By Rachel Pieh Jones
Part 2: Community
I
love casual. Blue jeans and a t-shirt. Sport pants and a t-shirt, tennis shoes,
messy ponytail, as little makeup and jewelry as possible. When I was young we
dressed up every single Sunday for church and I mean in a dress, with nylons
and nice shoes and braids in our hair. For the evening Sunday services my parents
allowed us to wear pants or even shorts in the summer but that always felt
borderline scandalous.
Now,
I show up to church straight from practice with the Girls Run 2 team wearing
black sport pants and a Love Somalia or Minnesota Gophers t-shirt and
florescent yellow Saucony running shoes.
This
kind of casual seems like a good thing – we don’t need to dress up for God or
for fellow believers. We shouldn’t feel burdened to impress anyone, we aren’t
supposed to worry about what we will eat or what we will wear. Authenticity is
more important and right than putting on a mask of outwardly having it all
together.
But.
This kind of casual spills over into the spiritual realm and I don’t think that
is a good thing.
When
that happens, God becomes a sort of buddy, a chum. Jesus becomes a peer. We barge
into the presence of God, forgetting that he is holy and awesome (in the truest
sense of the word) and that we are but dust.
We
do have the freedom to do this, clothed in the righteousness of Jesus we are
able to approach the throne of God with confidence, and once in a while it is
absolutely appropriate to hurtle ourselves toward God, desperate for him. But
other times, how much more appropriate to bow low, to tread lightly, to
acknowledge our baseness and his mightiness, our unworthiness and his ultimate
worth.
Who
dares to claim President Obama is a buddy, even after meeting him? How much
more so with the Creator?
Muslims
would never dream of performing their ritual prayers without first washing and declaring the intention to pray. This is a clear physical symbol of the washing
Christians believe they receive through Jesus and I appreciate the visual
reminder of our need to be cleansed. The time they take to wash is time spent
preparing the heart, contemplating God’s holiness.
Perhaps
I should start taking a few minutes, seconds even, to acknowledge God’s
holiness when I come to him in prayer? Maybe not through physical washing, but
through gratitude for the forgiveness offered.
Another
way I see Muslims’ respect for God is in the way they handle their scriptures.

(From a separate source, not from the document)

0.681], [-3.854, 1.927, 0.681], [-3.854, 5.781, 0.681], [-1.927, 5.781, 2.044], [1.927, 1.927, 2.044], [-1.927, 1.927, 2.044], [-5.781, 3.854, 3.406], [1.927, 3.854, 3.406], [-1.927, 3.854, 3.406], [0.0, 3.854, 4.769], [-3.854, 3.854, 4.769], [0.0, 0.0, 4.769], [-3.81, 1.911, 6.161], [-3.844, 5.786, 6.096], [-0.073, 1.931, 6.143], [1.902, 2.023, 7.369], [-1.924, 5.674, 7.448], [-1.93, 1.938, 7.662], [-5.672, 3.881, 8.635], [1.873, 3.754, 8.97], [-1.879, 3.943, 9.064], [-3.637, 7.254, 9.999], [-3.906, 3.046, 10.078], [-0.03, 4.126, 10.676], [-5.503, 5.448, 10.646], [-0.152, 1.78, 11.109], [-2.784, 4.986, 11.535], [-2.047, 1.99, 12.598], [-4.704, 2.91, 12.516], [-7.466, 3.815, 12.652], [1.031, 2.916, 12.992], [-1.057, 4.272, 13.154], [-4.61, 5.398, 13.158], [-2.367, 5.991, 14.596], [0.377, 4.993, 15.099], [2.823, 3.415, 14.985], [-0.785, 2.394, 15.083], [-3.333, 3.694, 14.753], [-6.087, 4.724, 15.1], [1.188, 2.941, 17.249], [-1.424, 4.187, 17.226], [-3.929, 5.495, 17.066], [-0.196, 0.593, 17.33], [-2.773, 1.836, 17.671], [-5.207, 3.061, 17.235], [-0.662, 2.448, 19.493], [-3.295, 3.933, 19.592], [-5.757, 5.063, 19.445], [1.766, 3.86, 19.999], [-0.811, 5.301, 19.769], [-3.36, 6.693, 19.423]]}, "structure_relaxed_in_r2scan": {"lattice_angstrom": [[3.854, 3.854, 0.0], [-7.707, 3.854, 0.0], [-0.56, -2.614, 35.332]], "species": ["Ti", "Ti", "Ti", "Ti", "Ti", "P", "P", "Ti", "Ti", "Ti", "Ti", "P", "Ti", "Ga", "Ti", "Ga", "Ga", "P", "P", "P", "Ga", "Ga", "Ga", "P", "P", "P", "Ga", "Ga", "Ga", "P", "P", "P", "Ga", "Ga", "Ga", "P", "P", "P", "Ga", "Ga", "Ga", "P", "P", "P", "Ga", "Ga", "Ga", "P", "P", "P", "Ga", "Ga", "Ga", "P", "P", "P", "Ga", "Ga", "Ti", "Ti", "P", "Ti", "Ti", "Ti", "Ti", "Ti", "P", "P", "Ti", "Ti", "Ti", "Ti", "Ti", "Ti", "Ti", "Ti", "Ti", "Ti", "Ti", "Ti", "Ti", "Ti", "Ti", "Ti", "Ti", "Ti"], "cartesian_positions_angstrom": [[-2.018, 4.898, -13.694], [0.326, 0.57, -13.698], [0.981, 3.87, -13.374], [-4.805, 5.622, -13.447], [-3.727, 2.762, -12.95], [-1.178, 2.525, -12.951], [2.968, 3.497, -11.631], [-2.244, 6.933, -11.548], [0.668, 1.932, -11.276], [-1.168, 4.326, -11.248], [-4.096, 5.058, -10.796], [-3.856, 2.655, -10.441], [1.365, 4.525, -10.055], [-0.691, 2.631, -9.186], [-3.877, 7.675, -9.204], [-2.082, 5.689, -8.967], [1.919, 1.867, -8.804], [1.859, 3.958, -7.589], [-5.805, 3.756, -7.468], [-1.844, 3.868, -7.513], [-3.8, 3.818, -6.148], [-0.046, 0.002, -6.13], [0.003, 3.878, -6.099], [-3.854, 5.781, -4.769], [0.0, 1.927, -4.769], [-3.854, 1.927, -4.769], [-1.927, 1.927, -3.406], [-1.927, 5.781, -3.406], [1.927, 1.927, -3.406], [-1.927, 3.854, -2.044], [-5.781, 3.854, -2.044], [1.927, 3.854, -2.044], [0.0, 0.0, -0.681], [0.0, 3.854, -0.681], [-3.854, 3.854, -0.681], [0.0, 1.927, 0.681], [-3.854, 1.927, 0.681], [-3.854, 5.781, 0.681], [-1.927, 5.781, 2.044], [1.927, 1.927, 2.044], [-1.927, 1.927, 2.044], [-5.781, 3.854, 3.406], [1.927, 3.854, 3.406], [-1.927, 3.854, 3.406], [0.0, 3.854, 4.769], [-3.854, 3.854, 4.769], [0.0, 0.0, 4.769], [-3.802, 1.915, 6.162], [-3.86, 5.79, 6.094], [-0.06, 1.936, 6.142], [1.898, 2.033, 7.4], [-1.933, 5.666, 7.429], [-1.907, 1.952, 7.67], [-5.673, 3.86, 8.628], [1.886, 3.784, 8.987], [-1.891, 3.965, 9.065], [-3.624, 7.25, 10.019], [-3.908, 3.05, 10.084], [-0.043, 4.123, 10.715], [-5.516, 5.454, 10.631], [-0.144, 1.787, 11.11], [-2.812, 5.006, 11.536], [-2.041, 2.03, 12.581], [-4.711, 2.868, 12.513], [-7.507, 3.841, 12.674], [1.01, 2.993, 13.015], [-1.125, 4.261, 13.183], [-4.645, 5.398, 13.149], [-2.445, 5.99, 14.577], [0.273, 5.025, 15.134], [2.801, 3.382, 15.012], [-0.771, 2.384, 15.053], [-3.289, 3.712, 14.702], [-6.061, 4.667, 15.124], [1.171, 2.918, 17.231], [-1.435, 4.145, 17.2], [-3.977, 5.468, 17.065], [-0.189, 0.55, 17.374], [-2.739, 1.809, 17.675], [-5.192, 3.004, 17.316], [-0.61, 2.421, 19.469], [-3.29, 3.887, 19.51], [-5.727, 5.061, 19.37], [1.81, 3.847, 19.954], [-0.797, 5.253, 19.768], [-3.322, 6.68, 19.424]]}}, {"contact_face": "(0001)", "contact_strains_percent": [3.2, -3.6], "area_angstrom2": 89.1, "formula": "Ga48P57Ti65", "electron_barrier_eV": 1.06, "hole_barrier_eV": 1.17, "interface_energy_J_per_m2": -1.58, "depth_of_the_deepest_atom_whose_bonding_differs_from_the_bulks_angstrom": 4.2, "k_mesh": [4, 4, 1], "largest_force_eV_per_angstrom": 0.057, "relaxation_settled": true, "thickest_mixed_layer_angstrom": 2.8, "contact_atoms": 65, "contact_atoms_over_3.6_angstrom_from_the_semiconductors": 24, "structure_from_the_learned_potential": {"lattice_angstrom": [[3.854, 7.707, 0.0], [-7.707, 7.707, 0.0], [-2.105, -1.509, 34.728]], "species": ["Ti", "Ti", "Ti", "Ti", "Ti", "Ti", "Ti", "Ti", "Ti", "Ti", "Ti", "Ti", "P", "P", "P", "P", "P", "P", "P", "P", "Ti", "Ti", "Ti", "Ti", "Ti", "Ti", "Ga", "Ga", "Ga", "Ga", "Ga", "P", "P", "P", "P", "P", "P", "Ga", "Ga", "Ga", "Ga", "Ga", "Ga", "Ga", "P", "P", "P", "P", "P", "P", "Ga", "Ga", "Ga", "Ga", "Ga", "Ga", "P", "P", "P", "P", "P", "P", "Ga", "Ga", "Ga", "Ga", "Ga", "Ga", "P", "P", "P", "P", "P", "P", "Ga", "Ga", "Ga", "Ga", "Ga", "Ga", "P", "P", "P", "P", "P", "P", "Ga", "Ga", "Ga", "Ga", "Ga", "Ga", "P", "P", "P", "P", "P", "P", "Ga", "Ga", "Ga", "Ga", "Ga", "Ga", "P", "P", "P", "P", "P", "P", "Ga", "Ga", "Ga", "Ga", "Ti", "Ti", "Ga", "Ga", "Ti", "P", "Ti", "Ti", "Ti", "Ti", "Ti", "Ti", "Ti", "Ti", "P", "P", "P", "P", "P", "P", "Ti", "Ti", "Ti", "Ti", "Ti", "Ti", "Ti", "Ti", "Ti", "Ti", "Ti", "Ti", "Ti", "Ti", "Ti", "Ti", "Ti", "Ti", "Ti", "Ti", "Ti", "Ti", "Ti", "Ti", "Ti", "Ti", "Ti", "Ti", "Ti", "Ti", "Ti", "Ti", "Ti", "Ti", "Ti", "Ti"], "cartesian_positions_angstrom": [[-2.185, 13.654, -13.052], [-0.492, 11.596, -12.866], [1.023, 2.805, -12.919], [2.394, 5.325, -13.28], [-2.786, 6.37, -12.861], [-0.217, 5.226, -12.336], [-1.812, 2.812, -12.883], [-3.57, 11.032, -12.665], [-0.301, 0.125, -12.626], [0.462, 8.024, -12.543], [-1.914, 9.071, -11.741], [-4.771, 8.396, -12.126], [-1.293, 6.85, -10.95], [-3.78, 13.128, -11.278], [0.24, 10.12, -11.064], [-4.5, 5.994, -11.163], [-0.42, 3.43, -10.791], [1.742, 6.481, -11.128], [0.97, 1.451, -10.836], [-3.68, 9.907, -10.334], [-2.558, 4.584, -10.316], [2.094, 3.867, -10.526], [-1.902, 11.66, -10.295], [-2.599, 14.728, -9.893], [2.336, 8.932, -10.3], [-3.156, 7.519, -9.602], [-5.432, 9.456, -8.75], [-1.069, 5.894, -8.52], [1.362, 5.92, -8.652], [-0.904, 9.404,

The Quran is never left on the floor, never placed beneath another book. It
sits, often, in a stand on the highest shelf in the room. Sometimes it is
wrapped in a cloth and when taken down and unwrapped, some Muslims kiss the
Quran. No Muslim would dream of reading their Quran on the bathroom or of
writing in it.
It
is important to realize that comparing the Quran to the Bible is not accurate.
The Quran is more accurately compared to Jesus, both believed to be the Word of
God. One in written form, one in the form of human flesh. So to compare my
treatment of the Bible to Muslims’ treatment of the Quran isn’t exact, but it
is still striking and it also causes me to consider how I treat Jesus. Do I
treasure him so reverently?
I
don’t think our treatment of scriptures or ways of approaching God need to be
the same. My dad writes all over his Bible and I have never questioned his
absolute respect for God.
Years
ago my dad left his Bible in the Louisville, Kentucky airport, at a table that
is still burned into his memory. There was no address written inside, only a
phone number. A wrong, outdated phone number. The Bible was clearly loved,
treasured, valued. Notes scribbled on nearly every page, sermon notes,
important dates, prayer requests and answers, insights from daily readings. The
person who found the Bible instantly saw how important it was to the owner,
figured out the correct phone number and address and Fed-exed it to my dad.
I
once described the condition of his Bible to a Muslim friend and her reply was,
“He must be a sheikh.” A religious teacher, because he loved God so much and
spent so much time in his word.
So
while our practices will differ, I think there is still value in growing in our
respect, in knowing that though I can wear sport pants or shorts to church, I
need to remember my low aspect before a high God. If physically washing or if
wrapping the Bible in a cloth and kissing it when we pull it down to read it,
helps us remember this, that is a beautiful thing.
Do
you think American evangelicals have lost a sense of respect for God or his
word? How do you remind yourself of God’s perfection?